> **Requirement**: Repeat the listing below in full, exactly.

━━ Data segment

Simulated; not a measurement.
{"formula": "CaNiZn", "space_group": "C2/m", "property": "optical response and colour of a metal", "method": {"name": "r²SCAN", "program": "dft", "known_error": "In our tests on 21 metals, its reflectance near 633 nm missed the measured one by 4 percentage points in the median, but by 19 to 28 in copper, TiN and AuAl₂, and in an earlier test by 38 in VN."}, "notes": ["The spectrum is that of independent particles, without local fields or spin–orbit coupling. The free electrons' damping isn't calculated, but taken as 0.1 eV. The transitions between bands are smeared by 0.1 eV, and their lifetimes, which would smooth peaks and dips, are left out.", "A reflectance is a flat surface's at normal incidence, and the colour is that of its mirror reflection in daylight. They and ε are means over polarisations. The film is free-standing and has that mean ε, and the sunlight is AM1.5G. The sphere is far smaller than the wavelength, and a value for a range is a mean over photon energy.", "The lowest plasmon is taken as the first energy at which ε₁ rises through zero with an ε₂ under 2, or under 5 if that zero is sharp. The strongest peak of energy loss can lie far higher. Over 8 eV ε₁ often grazes zero, so the plasmon can be many eV wide, and another zero could have counted. Its energy hasn't been tested against measurement."], "values": {"unscreened_plasma_energy_of_free_electrons_eV": 4.58, "least_unscreened_plasma_energy_over_polarisations_eV": 3.06, "polarisation_of_plasmon_and_onset": "in the direction in which the crystal conducts best", "lowest_plasmon_eV": 11.26, "interband_onset_eV": null, "reflectance_percent": {"450 nm": 52, "550 nm": 52, "633 nm": 55, "650 nm": 56}, "permittivity_at_633_nm": {"ε1": -5.3, "ε2": 11}, "interband_ε2": {"0.5 eV": 62, "0.75 eV": 51, "1 eV": 23, "1.25 eV": 17, "1.5 eV": 14, "2 eV": 11, "3 eV": 8.6, "5 eV": 3.4}, "plasmonic_quality_−ε1/ε2_at_633_nm": 0.46, "colour_CIELAB": {"L*": 78, "a*": 1, "b*": 1, "C*": 2}, "sunlight_absorbed_by_an_opaque_piece_percent": 38, "daylight_through_a_10_nm_film_percent": 37, "width_of_hyperbolic_range_eV": 0.0, "absorption_of_a_small_sphere_in_water_um2_per_um3": {"400 to 700 nm": 23, "700 to 1350 nm": 6.9}, "mean_interband_ε2_from_800_to_2500_nm": 32}, "structure": {"cell": {"a": 11.184, "b": 4.07, "c": 5.332, "beta": 106.69}, "sites": [["Ca", "4i", 0.1158, 0, 0.3028], ["Ni", "4i", 0.2169, 0, 0.8841], ["Zn", "4i", 0.3985, 0, 0.2662]], "relaxed_in": "r²SCAN", "starting_structure": "a calculated one from the Alexandria database"}, "ground_state": {"method": "r²SCAN", "program": "dft", "energy_above_hull_meV_per_atom": 16, "magnetic_order": "none"}, "notes_on_the_results": {"notes": ["The free electrons' plasma energy is 4.58 eV (5.4 along b, 5.0 at 50° from c and 3.1 at 34° from a). The plasmon is given for light polarised in the direction in which the crystal conducts best. With the transitions between bands, the lowest plasmon lies at 11.26 eV, where that polarisation's ε₁ rises through zero and ε₂, with the free electrons' part, is 0.74.", "For light polarised in the direction in which the crystal conducts best, the ε₂ of the transitions between bands is already over 1 at 0.3 eV, the lowest energy that is looked at, so no onset is given. A clear window, in which it stays under 1 just above the plasmon, is looked for only where the plasmon lies under 5 eV.", "At 633 nm, by axis, ε is −11 + 13i along b, −6.9 + 12i at 44° from a and 1.9 + 9.7i at 27° from c. Depending on the polarisation, the reflectance runs from 38 to 68%, a contrast of 29 points by the unrounded values.", "Between 0.5 and 5 eV, a small sphere of it in water absorbs with its most prominent peak at 4.52 eV, where its cross-section for each volume is 129 μm² per μm³ and ε is −2.6 + 2.4i for the polarisation that absorbs most. The sphere's plasmon needs ε₁ near −3.5 and a small ε₂.", "From 1.53 eV to 3.20 eV, ε₁ is negative for one polarisation and positive for another, and that is the widest of several such stretches. But to count as hyperbolic it has to be larger in size than ε₂ in both, and no such range is 0.05 eV wide. Within that stretch it comes nearest at 2.36 eV, where ε is −8.6 + 10i along b and 2.5 + 9.8i at 33° from c."]}, "run_times": {"this_property": ["r²SCAN single point with independent-particle optics (6 atoms, 512 k-points, 256-point k-mesh for the optics, 97 bands, k·p interpolation between the k-points): 59 s on 4 vCPUs (AMD EPYC)."]}}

and limits the growth by assumption. A lack of deposition by the precursor alone, or a window's upper end, is therefore no sign that it's stable. In the other limit, if its carbon can also become graphite with no barrier, which may be too easy, the precursor alone first goes on depositing at 225 °C in rev-vdW-DF2. Only bare C atoms and chains become graphite, so any other fragments can jam the face, and delay that by over 100 K.", "rev-vdW-DF2": 498.0, "r²SCAN+rVV10": 548.0, "optB88-vdW": 598.0}], "agreement": {"margin": 25.0, "all methods": {"on_each_member's_sign": {"agree": 2, "disagree": 0}, "on_each_pair's_order": {"agree": 1, "disagree": 0}}, "rev-vdW-DF2 against optB88-vdW": {"on_each_member's_sign": {"agree": 2, "disagree": 0}, "on_each_pair's_order": {"agree": 1, "disagree": 0}, "mean_difference": -50.0, "mean_absolute_difference_as_percent_of_the_mean_size": 7.9, "mean_absolute_difference_in_changes_between_members_as_percent_of_their_mean_size": 133.3}, "r²SCAN+rVV10 against optB88-vdW": {"on_each_member's_sign": {"agree": 2, "disagree": 0}, "on_each_pair's_order": {"agree": 1, "disagree": 0}, "mean_difference": 0.0, "mean_absolute_difference_as_percent_of_the_mean_size": 7.9, "mean_absolute_difference_in_changes_between_members_as_percent_of_their_mean_size": 133.3}}}, {"quantity": "the lowest temperature at which one dose of the precursor by itself leaves a C atom a nm² in broken ligands, in K", "methods_and_checks": ["Our own mean-field simulations of thermal ALD on one face of the film, every 25 °C from 50 to 650 °C, with rate constants from plane-wave DFT: rev-vdW-DF2's structures and vibrations, and each functional's single points. Doses are 10 Pa of the precursor for 2 s and 100 Pa of each co-reactant for 10 s. optB88-vdW is close kin to rev-vdW-DF2, and RPBE has no dispersion, which can give a molecule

━━━━

> **Solved exercise**:
Simulated; not a measurement.
{"formula": "CaNiZn", "space_group": "C2/m", "property": "optical response and colour of a metal", "method": {"name": "r²SCAN", "program": "dft", "known_error": "In our tests on 21 metals, its reflectance near 633 nm missed the measured one by 4 percentage points in the median, but by 19 to 28 in copper, TiN and AuAl₂, and in an earlier test by 38 in VN."}, "notes": ["The spectrum is that of independent particles, without local fields or spin–orbit coupling. The free electrons' damping isn't calculated, but taken as 0.1 eV. The transitions between bands are smeared by 0.1 eV, and their lifetimes, which would smooth peaks and dips, are left out.", "A reflectance is a flat surface's at normal incidence, and the colour is that of its mirror reflection in daylight. They and ε are means over polarisations. The film is free-standing and has that mean ε, and the sunlight is AM1.5G. The sphere is far smaller than the wavelength, and a value for a range is a mean over photon energy.", "The lowest plasmon is taken as the first energy at which ε₁ rises through zero with an ε₂ under 2, or under 5 if that zero is sharp. The strongest peak of energy loss can lie far higher. Over 8 eV ε₁ often grazes zero, so the plasmon can be many eV wide, and another zero could have counted. Its energy hasn't been tested against measurement."], "values": {"unscreened_plasma_energy_of_free_electrons_eV": 4.58, "least_unscreened_plasma_energy_over_polarisations_eV": 3.06, "polarisation_of_plasmon_and_onset": "in the direction in which the crystal conducts best", "lowest_plasmon_eV": 11.26, "interband_onset_eV": null, "reflectance_percent": {"450 nm": 52, "550 nm": 52, "633 nm": 55, "650 nm": 56}, "permittivity_at_633_nm": {"ε1": -5.3, "ε2": 11}, "interband_ε2": {"0.5 eV": 62, "0.75 eV": 51, "1 eV": 23, "1.25 eV": 17, "1.5 eV": 14, "2 eV": 11, "3 eV": 8.6, "5 eV": 3.4}, "plasmonic_quality_−ε1/ε2_at_633_nm": 0.46, "colour_CIELAB": {"L*": 78, "a*": 1, "b*": 1, "C*": 2}, "sunlight_absorbed_by_an_opaque_piece_percent": 38, "daylight_through_a_10_nm_film_percent": 37, "width_of_hyperbolic_range_eV": 0.0, "absorption_of_a_small_sphere_in_water_um2_per_um3": {"400 to 700 nm": 23, "700 to 1350 nm": 6.9}, "mean_interband_ε2_from_800_to_2500_nm": 32}, "structure": {"cell": {"a": 11.184, "b": 4.07, "c": 5.332, "beta": 106.69}, "sites": [["Ca", "4i", 0.1158, 0, 0.3028], ["Ni", "4i", 0.2169, 0, 0.8841], ["Zn", "4i", 0.3985, 0, 0.2662]], "relaxed_in": "r²SCAN", "starting_structure": "a calculated one from the Alexandria database"}, "ground_state": {"method": "r²SCAN", "program": "dft", "energy_above_hull_meV_per_atom": 16, "magnetic_order": "none"}, "notes_on_the_results": {"notes": ["The free electrons' plasma energy is 4.58 eV (5.4 along b, 5.0 at 50° from c and 3.1 at 34° from a). The plasmon is given for light polarised in the direction in which the crystal conducts best. With the transitions between bands, the lowest plasmon lies at 11.26 eV, where that polarisation's ε₁ rises through zero and ε₂, with the free electrons' part, is 0.74.", "For light polarised in the direction in which the crystal conducts best, the ε₂ of the transitions between bands is already over 1 at 0.3 eV, the lowest energy that is looked at, so no onset is given. A clear window, in which it stays under 1 just above the plasmon, is looked for only where the plasmon lies under 5 eV.", "At 633 nm, by axis, ε is −11 + 13i along b, −6.9 + 12i at 44° from a and 1.9 + 9.7i at 27° from c. Depending on the polarisation, the reflectance runs from 38 to 68%, a contrast of 29 points by the unrounded values.", "Between 0.5 and 5 eV, a small sphere of it in water absorbs with its most prominent peak at 4.52 eV, where its cross-section for each volume is 129 μm² per μm³ and ε is −2.6 + 2.4i for the polarisation that absorbs most. The sphere's plasmon needs ε₁ near −3.5 and a small ε₂.", "From 1.53 eV to 3.20 eV, ε₁ is negative for one polarisation and positive for another, and that is the widest of several such stretches. But to count as hyperbolic it has to be larger in size than ε₂ in both, and no such range is 0.05 eV wide. Within that stretch it comes nearest at 2.36 eV, where ε is −8.6 + 10i along b and 2.5 + 9.8i at 33° from c."]}, "run_times": {"this_property": ["r²SCAN single point with independent-particle optics (6 atoms, 512 k-points, 256-point k-mesh for the optics, 97 bands, k·p interpolation between the k-points): 59 s on 4 vCPUs (AMD EPYC)."]}}

and limits the growth by assumption. A lack of deposition by the precursor alone, or a window's upper end, is therefore no sign that it's stable. In the other limit, if its carbon can also become graphite with no barrier, which may be too easy, the precursor alone first goes on depositing at 225 °C in rev-vdW-DF2. Only bare C atoms and chains become graphite, so any other fragments can jam the face, and delay that by over 100 K.", "rev-vdW-DF2": 498.0, "r²SCAN+rVV10": 548.0, "optB88-vdW": 598.0}], "agreement": {"margin": 25.0, "all methods": {"on_each_member's_sign": {"agree": 2, "disagree": 0}, "on_each_pair's_order": {"agree": 1, "disagree": 0}}, "rev-vdW-DF2 against optB88-vdW": {"on_each_member's_sign": {"agree": 2, "disagree": 0}, "on_each_pair's_order": {"agree": 1, "disagree": 0}, "mean_difference": -50.0, "mean_absolute_difference_as_percent_of_the_mean_size": 7.9, "mean_absolute_difference_in_changes_between_members_as_percent_of_their_mean_size": 133.3}, "r²SCAN+rVV10 against optB88-vdW": {"on_each_member's_sign": {"agree": 2, "disagree": 0}, "on_each_pair's_order": {"agree": 1, "disagree": 0}, "mean_difference": 0.0, "mean_absolute_difference_as_percent_of_the_mean_size": 7.9, "mean_absolute_difference_in_changes_between_members_as_percent_of_their_mean_size": 133.3}}}, {"quantity": "the lowest temperature at which one dose of the precursor by itself leaves a C atom a nm² in broken ligands, in K", "methods_and_checks": ["Our own mean-field simulations of thermal ALD on one face of the film, every 25 °C from 50 to 650 °C, with rate constants from plane-wave DFT: rev-vdW-DF2's structures and vibrations, and each functional's single points. Doses are 10 Pa of the precursor for 2 s and 100 Pa of each co-reactant for 10 s. optB88-vdW is close kin to rev-vdW-DF2, and RPBE has no dispersion, which can give a molecule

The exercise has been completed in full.